*** GIVEN TEXT Section Begins ***
How to Provide Your Training Data

About Training Data
How to Map Your Untrained Machine Learning Provider to a Taxonomy
Set Rules for Your Terms (Nodes)
Train Your Machine Learning Provider
How to Retrain Your ML Provider with New Documents (Data)
Rules Engine Pipeline Stage
How to Test Your ML Provider Taxonomy

About Training Data

Before proceeding examine your training data and ensure your data meets the following requirements:

Your training data must be:

Based on keywords inside the document
Based on word association
Based on similar documents
DO NOT provide documents with a wide range of numerical data, such as:
- Graphs
- Charts
- Tables
- Scientific drawings or schematics with numerical values

For information about how

For Information, see https://docs.microsoft.com/en-us/azure/machine-learning/algorithm-module-reference/multiclass-decision-forest

How to Map Your Untrained Machine Learning Provider to a Taxonomy

You can map your untrained Machine Learning Provider to a new or existing taxonomy.
Click "Manage Taxonomies" from the left-side navigation.
Select a taxonomy.
*** GIVEN TEXT Section Ends ***
From the training data guide, list the four examples it gives of documents with a wide range of numerical data that should not be provided.
*** RECORD SET Section Begins ***
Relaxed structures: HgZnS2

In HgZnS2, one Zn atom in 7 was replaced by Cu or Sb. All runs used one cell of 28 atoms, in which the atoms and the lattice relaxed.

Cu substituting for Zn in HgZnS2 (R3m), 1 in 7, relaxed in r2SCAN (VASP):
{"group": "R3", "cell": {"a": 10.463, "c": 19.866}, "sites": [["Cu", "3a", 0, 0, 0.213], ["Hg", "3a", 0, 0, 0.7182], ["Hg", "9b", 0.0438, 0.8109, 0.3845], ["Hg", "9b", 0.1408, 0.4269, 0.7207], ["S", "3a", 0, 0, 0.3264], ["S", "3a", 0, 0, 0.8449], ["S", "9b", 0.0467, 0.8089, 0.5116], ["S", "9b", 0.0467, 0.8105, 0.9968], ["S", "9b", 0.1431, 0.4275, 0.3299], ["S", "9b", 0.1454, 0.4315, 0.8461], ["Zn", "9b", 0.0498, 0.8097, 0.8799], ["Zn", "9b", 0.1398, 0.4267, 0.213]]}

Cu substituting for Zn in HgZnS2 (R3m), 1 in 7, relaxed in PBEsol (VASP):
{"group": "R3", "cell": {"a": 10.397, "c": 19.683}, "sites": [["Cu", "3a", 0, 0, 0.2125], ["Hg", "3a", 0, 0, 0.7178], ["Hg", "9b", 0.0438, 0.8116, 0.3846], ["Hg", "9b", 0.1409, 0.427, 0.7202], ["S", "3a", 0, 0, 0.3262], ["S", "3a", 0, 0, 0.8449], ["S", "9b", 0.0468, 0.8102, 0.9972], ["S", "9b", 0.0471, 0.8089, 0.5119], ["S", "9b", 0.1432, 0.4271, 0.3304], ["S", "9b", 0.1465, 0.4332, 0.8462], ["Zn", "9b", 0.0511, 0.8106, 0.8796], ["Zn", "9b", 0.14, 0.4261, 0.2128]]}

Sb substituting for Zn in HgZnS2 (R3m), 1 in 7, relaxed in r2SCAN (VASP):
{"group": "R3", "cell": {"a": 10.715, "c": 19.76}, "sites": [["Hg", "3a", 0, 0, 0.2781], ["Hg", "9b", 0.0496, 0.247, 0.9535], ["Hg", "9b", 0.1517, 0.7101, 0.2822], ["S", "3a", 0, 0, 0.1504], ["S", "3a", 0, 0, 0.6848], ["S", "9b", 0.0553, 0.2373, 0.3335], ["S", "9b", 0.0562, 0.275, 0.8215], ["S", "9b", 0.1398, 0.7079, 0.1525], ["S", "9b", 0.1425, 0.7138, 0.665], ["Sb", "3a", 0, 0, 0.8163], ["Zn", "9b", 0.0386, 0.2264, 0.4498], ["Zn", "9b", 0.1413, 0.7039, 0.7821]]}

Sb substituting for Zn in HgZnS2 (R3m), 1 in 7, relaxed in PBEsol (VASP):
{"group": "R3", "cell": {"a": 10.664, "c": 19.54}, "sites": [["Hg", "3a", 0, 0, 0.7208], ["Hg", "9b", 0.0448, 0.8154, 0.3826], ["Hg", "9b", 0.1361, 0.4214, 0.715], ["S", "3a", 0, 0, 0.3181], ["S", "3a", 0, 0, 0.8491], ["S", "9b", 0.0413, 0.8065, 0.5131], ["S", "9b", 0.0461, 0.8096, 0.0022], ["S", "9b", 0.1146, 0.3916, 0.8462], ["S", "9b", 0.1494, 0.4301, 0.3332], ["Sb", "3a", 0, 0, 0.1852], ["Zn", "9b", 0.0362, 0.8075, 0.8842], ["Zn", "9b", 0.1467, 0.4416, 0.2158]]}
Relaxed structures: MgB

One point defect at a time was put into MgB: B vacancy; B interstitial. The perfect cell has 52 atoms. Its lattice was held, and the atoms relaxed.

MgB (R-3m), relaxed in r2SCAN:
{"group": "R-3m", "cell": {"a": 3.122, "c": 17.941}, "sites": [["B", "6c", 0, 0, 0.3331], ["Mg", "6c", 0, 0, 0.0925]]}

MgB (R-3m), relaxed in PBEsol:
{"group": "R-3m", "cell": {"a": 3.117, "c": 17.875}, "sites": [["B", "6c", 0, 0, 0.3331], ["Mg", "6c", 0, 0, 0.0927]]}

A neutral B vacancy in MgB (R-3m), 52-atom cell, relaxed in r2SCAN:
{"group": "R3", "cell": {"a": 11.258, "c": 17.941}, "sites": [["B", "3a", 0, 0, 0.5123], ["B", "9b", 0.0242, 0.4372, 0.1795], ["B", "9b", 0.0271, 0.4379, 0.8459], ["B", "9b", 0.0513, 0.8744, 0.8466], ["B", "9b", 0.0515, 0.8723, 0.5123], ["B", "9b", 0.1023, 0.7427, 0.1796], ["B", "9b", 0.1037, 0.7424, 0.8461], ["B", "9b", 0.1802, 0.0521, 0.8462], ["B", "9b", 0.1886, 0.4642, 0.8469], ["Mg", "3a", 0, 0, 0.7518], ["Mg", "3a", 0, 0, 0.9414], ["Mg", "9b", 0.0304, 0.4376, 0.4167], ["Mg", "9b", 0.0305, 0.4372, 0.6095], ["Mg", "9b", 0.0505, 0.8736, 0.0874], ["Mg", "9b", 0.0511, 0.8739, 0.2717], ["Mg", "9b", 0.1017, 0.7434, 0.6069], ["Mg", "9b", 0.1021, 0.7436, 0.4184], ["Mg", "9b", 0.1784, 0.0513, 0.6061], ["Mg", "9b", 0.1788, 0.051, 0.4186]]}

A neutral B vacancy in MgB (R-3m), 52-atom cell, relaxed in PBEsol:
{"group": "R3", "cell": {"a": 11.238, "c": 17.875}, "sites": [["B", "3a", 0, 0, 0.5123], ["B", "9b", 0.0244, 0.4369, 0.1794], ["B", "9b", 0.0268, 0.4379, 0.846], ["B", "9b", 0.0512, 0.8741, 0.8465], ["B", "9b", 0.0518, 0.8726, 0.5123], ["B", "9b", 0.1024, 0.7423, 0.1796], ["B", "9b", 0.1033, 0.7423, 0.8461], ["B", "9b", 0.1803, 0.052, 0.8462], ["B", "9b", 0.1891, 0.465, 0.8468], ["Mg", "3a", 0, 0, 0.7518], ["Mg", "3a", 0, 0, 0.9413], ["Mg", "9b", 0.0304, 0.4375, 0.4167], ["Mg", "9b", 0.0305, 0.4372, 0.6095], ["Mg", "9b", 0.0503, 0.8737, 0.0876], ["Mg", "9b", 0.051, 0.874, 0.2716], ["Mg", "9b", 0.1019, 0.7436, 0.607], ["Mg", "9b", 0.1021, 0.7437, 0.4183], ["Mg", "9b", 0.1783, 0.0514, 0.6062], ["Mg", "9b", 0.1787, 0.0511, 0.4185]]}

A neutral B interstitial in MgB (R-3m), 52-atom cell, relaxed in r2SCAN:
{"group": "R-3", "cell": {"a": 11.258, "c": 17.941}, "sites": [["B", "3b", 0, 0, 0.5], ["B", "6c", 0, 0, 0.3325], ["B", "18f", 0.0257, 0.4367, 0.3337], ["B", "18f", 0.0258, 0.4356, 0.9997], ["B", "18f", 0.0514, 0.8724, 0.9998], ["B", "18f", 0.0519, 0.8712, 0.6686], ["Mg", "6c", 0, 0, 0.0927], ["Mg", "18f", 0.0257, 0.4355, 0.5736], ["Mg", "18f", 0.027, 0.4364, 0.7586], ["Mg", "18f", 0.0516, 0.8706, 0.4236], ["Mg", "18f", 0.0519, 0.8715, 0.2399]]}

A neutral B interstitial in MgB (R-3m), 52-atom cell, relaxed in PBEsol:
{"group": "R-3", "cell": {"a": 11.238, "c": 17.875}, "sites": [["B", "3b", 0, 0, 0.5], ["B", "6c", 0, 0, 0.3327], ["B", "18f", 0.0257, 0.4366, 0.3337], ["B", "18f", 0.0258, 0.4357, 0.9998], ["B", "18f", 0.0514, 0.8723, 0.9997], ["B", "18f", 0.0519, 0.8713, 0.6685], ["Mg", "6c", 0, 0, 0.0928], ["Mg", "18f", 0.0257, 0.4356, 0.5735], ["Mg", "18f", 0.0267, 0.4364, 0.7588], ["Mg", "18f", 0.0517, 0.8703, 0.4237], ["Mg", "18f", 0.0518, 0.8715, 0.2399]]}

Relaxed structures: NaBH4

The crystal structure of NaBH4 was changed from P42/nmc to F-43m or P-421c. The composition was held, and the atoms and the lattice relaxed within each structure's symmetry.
*** RECORD SET Section Ends ***
--- FINISHED EXERCISE ---
- Graphs
- Charts
- Tables
- Scientific drawings or schematics with numerical values